> [Assignment]:
Type again, exactly, the lines below from the start through the line that includes "¹⁷O 2.36 MHz".

(Stored data entries)

======

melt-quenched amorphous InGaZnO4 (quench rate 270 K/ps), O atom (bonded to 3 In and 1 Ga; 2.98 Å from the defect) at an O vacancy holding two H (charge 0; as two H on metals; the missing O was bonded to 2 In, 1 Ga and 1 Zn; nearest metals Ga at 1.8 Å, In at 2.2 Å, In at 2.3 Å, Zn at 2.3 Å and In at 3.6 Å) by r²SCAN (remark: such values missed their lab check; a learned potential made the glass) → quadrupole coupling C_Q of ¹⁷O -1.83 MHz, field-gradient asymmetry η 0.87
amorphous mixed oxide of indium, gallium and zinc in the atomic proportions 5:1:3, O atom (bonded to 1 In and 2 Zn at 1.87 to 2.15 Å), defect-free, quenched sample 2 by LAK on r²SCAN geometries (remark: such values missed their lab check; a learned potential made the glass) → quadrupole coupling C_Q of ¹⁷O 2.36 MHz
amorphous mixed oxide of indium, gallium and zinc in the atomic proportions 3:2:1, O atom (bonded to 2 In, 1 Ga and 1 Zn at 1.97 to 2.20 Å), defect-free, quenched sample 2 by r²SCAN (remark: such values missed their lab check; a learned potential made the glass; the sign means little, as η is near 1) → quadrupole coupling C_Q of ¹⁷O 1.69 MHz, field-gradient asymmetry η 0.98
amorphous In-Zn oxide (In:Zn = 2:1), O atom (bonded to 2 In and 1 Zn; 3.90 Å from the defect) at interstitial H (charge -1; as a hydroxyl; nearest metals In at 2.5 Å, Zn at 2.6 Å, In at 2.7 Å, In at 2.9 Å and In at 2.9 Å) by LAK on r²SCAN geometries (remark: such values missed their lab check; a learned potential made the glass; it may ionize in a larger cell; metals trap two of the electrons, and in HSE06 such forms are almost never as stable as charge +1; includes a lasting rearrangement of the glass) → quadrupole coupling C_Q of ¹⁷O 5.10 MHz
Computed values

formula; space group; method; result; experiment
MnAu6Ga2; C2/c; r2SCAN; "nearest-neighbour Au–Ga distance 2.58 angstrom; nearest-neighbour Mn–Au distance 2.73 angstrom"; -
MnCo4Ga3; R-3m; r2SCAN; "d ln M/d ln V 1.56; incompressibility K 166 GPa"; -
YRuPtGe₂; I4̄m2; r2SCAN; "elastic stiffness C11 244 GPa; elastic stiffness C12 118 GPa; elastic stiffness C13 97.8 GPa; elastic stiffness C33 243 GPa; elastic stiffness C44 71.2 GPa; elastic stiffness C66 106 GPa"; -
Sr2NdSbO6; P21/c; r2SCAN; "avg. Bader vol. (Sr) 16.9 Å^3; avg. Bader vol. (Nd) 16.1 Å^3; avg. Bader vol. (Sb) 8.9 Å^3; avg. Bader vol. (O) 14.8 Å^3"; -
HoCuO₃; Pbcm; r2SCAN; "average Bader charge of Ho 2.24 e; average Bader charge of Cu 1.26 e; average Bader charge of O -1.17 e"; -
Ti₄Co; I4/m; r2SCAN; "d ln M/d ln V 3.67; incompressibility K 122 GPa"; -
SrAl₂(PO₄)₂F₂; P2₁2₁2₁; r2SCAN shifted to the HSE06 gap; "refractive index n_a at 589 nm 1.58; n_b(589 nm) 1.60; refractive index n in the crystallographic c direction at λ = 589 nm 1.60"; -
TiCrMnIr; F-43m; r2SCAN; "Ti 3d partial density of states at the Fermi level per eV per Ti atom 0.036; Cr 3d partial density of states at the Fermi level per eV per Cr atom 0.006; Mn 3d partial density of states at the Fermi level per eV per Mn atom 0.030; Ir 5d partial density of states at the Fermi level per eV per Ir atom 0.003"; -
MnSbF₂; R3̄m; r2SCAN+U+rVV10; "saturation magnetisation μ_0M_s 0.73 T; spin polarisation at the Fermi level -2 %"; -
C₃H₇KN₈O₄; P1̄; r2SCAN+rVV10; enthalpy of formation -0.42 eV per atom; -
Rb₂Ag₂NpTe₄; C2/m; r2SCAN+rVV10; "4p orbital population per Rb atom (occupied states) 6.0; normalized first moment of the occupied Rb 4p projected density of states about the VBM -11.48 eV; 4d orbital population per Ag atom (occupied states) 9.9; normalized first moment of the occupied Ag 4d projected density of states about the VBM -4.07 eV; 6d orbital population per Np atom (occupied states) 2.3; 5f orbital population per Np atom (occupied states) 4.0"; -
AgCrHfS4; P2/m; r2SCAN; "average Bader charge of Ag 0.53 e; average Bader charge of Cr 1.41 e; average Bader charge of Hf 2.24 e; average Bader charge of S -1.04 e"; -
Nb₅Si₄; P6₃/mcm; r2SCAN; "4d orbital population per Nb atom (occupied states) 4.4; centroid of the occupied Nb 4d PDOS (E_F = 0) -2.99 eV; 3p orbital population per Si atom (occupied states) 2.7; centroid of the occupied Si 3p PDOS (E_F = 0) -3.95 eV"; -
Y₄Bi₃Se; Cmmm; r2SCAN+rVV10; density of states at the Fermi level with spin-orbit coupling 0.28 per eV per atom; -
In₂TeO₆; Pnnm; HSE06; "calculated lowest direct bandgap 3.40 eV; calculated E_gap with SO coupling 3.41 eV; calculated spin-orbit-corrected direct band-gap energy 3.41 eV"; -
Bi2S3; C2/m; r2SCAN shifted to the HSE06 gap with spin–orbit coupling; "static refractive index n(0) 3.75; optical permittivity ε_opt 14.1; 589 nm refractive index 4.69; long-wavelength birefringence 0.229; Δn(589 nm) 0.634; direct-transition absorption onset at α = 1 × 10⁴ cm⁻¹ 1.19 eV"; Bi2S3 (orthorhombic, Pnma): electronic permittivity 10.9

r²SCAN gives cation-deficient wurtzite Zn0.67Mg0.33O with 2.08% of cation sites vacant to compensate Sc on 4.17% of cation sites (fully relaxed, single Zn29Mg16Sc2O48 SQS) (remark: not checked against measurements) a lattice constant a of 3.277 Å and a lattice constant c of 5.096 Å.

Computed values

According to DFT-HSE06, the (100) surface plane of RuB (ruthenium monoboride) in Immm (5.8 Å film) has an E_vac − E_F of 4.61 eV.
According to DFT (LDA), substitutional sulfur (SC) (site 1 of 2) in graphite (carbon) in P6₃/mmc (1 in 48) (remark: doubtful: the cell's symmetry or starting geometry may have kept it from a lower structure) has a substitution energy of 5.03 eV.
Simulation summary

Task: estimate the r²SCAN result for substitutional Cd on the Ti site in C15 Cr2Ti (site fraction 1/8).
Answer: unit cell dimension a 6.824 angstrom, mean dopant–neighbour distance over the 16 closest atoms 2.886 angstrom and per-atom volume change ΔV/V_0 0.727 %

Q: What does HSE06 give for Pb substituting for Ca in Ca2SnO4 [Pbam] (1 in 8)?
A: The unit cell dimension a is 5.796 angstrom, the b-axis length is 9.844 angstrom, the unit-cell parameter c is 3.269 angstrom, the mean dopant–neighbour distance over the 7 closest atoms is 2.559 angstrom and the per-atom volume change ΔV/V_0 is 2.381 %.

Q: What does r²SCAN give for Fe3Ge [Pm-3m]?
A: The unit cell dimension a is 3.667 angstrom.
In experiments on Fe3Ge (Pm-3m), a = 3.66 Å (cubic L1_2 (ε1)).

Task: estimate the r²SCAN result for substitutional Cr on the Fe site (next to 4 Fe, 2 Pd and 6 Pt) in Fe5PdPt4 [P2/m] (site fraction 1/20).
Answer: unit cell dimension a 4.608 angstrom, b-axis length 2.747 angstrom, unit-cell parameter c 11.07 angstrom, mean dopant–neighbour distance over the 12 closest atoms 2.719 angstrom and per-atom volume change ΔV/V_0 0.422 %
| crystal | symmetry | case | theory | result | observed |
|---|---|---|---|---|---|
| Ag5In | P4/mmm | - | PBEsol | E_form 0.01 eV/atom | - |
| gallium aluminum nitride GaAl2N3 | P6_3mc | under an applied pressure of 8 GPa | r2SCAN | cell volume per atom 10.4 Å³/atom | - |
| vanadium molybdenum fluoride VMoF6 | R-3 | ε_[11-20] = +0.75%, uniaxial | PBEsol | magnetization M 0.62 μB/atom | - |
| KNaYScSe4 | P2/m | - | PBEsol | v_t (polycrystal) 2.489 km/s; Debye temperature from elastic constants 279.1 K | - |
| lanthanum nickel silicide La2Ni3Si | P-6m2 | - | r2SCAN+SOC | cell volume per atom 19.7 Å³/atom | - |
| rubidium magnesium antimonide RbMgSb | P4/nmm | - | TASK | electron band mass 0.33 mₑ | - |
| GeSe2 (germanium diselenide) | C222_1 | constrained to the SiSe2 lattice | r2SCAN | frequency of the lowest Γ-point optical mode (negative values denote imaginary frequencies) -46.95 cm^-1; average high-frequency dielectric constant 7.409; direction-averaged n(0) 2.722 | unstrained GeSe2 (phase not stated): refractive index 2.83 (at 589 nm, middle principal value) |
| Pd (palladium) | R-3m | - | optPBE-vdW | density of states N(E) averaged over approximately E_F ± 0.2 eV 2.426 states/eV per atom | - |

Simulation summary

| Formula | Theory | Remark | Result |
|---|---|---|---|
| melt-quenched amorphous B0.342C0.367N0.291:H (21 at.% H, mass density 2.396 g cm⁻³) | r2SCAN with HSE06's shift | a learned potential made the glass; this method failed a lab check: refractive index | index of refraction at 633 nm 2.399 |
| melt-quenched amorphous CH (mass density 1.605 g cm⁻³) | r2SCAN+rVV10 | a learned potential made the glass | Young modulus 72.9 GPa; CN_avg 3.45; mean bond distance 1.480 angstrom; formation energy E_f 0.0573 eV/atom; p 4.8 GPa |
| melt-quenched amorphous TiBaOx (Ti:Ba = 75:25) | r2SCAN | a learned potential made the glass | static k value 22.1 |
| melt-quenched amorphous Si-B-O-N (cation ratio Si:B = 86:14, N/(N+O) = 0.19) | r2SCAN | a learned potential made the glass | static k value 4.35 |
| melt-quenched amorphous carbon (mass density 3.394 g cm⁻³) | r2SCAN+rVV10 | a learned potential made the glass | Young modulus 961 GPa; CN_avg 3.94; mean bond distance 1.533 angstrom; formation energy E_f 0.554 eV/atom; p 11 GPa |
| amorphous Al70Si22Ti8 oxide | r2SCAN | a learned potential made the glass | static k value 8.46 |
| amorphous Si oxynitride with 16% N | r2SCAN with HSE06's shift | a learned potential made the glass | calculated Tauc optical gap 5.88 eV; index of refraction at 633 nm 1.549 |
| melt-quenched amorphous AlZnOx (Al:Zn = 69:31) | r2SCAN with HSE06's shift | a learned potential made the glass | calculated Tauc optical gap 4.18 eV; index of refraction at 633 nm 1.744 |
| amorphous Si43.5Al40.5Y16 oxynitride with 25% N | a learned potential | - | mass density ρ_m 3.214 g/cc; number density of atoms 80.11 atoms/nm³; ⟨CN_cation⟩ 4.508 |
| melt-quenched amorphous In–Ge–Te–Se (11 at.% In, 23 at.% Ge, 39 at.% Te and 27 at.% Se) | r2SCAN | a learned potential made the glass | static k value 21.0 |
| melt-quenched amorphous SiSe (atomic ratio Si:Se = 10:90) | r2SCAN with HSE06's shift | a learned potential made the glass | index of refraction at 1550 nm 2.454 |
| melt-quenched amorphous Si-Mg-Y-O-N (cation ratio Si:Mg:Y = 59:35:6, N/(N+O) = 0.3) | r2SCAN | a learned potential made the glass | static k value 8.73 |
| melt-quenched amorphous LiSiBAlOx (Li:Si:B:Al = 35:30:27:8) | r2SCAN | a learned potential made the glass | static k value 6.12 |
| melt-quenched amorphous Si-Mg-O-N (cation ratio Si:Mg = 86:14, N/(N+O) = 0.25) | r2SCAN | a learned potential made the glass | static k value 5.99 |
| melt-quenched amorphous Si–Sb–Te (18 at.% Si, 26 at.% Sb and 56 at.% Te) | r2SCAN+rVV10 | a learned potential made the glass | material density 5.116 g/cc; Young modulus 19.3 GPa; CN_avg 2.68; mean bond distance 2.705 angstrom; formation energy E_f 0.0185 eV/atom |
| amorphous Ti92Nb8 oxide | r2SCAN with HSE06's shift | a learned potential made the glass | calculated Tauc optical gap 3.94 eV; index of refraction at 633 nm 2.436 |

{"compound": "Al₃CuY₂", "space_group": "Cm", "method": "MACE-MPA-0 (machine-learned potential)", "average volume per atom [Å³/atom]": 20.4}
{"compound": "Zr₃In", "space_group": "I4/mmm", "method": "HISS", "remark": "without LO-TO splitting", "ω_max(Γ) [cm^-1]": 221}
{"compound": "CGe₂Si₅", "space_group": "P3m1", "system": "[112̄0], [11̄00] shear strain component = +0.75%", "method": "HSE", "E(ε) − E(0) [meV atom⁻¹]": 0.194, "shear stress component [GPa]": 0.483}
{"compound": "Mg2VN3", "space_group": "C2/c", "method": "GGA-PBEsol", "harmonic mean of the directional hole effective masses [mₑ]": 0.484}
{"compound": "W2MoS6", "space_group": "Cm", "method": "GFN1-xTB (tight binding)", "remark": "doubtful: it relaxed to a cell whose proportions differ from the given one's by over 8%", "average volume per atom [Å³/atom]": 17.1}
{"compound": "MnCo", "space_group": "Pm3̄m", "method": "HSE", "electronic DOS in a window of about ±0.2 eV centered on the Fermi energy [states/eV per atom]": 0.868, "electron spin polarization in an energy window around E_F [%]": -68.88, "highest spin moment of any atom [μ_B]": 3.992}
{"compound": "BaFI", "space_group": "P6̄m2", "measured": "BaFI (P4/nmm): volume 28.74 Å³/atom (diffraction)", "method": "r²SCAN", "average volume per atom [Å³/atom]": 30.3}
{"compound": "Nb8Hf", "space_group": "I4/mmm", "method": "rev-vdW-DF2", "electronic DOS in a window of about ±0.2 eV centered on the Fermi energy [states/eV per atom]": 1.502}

======

> [Output for this exercise]:
melt-quenched amorphous InGaZnO4 (quench rate 270 K/ps), O atom (bonded to 3 In and 1 Ga; 2.98 Å from the defect) at an O vacancy holding two H (charge 0; as two H on metals; the missing O was bonded to 2 In, 1 Ga and 1 Zn; nearest metals Ga at 1.8 Å, In at 2.2 Å, In at 2.3 Å, Zn at 2.3 Å and In at 3.6 Å) by r²SCAN (remark: such values missed their lab check; a learned potential made the glass) → quadrupole coupling C_Q of ¹⁷O -1.83 MHz, field-gradient asymmetry η 0.87
amorphous mixed oxide of indium, gallium and zinc in the atomic proportions 5:1:3, O atom (bonded to 1 In and 2 Zn at 1.87 to 2.15 Å), defect-free, quenched sample 2 by LAK on r²SCAN geometries (remark: such values missed their lab check; a learned potential made the glass) → quadrupole coupling C_Q of ¹⁷O 2.36 MHz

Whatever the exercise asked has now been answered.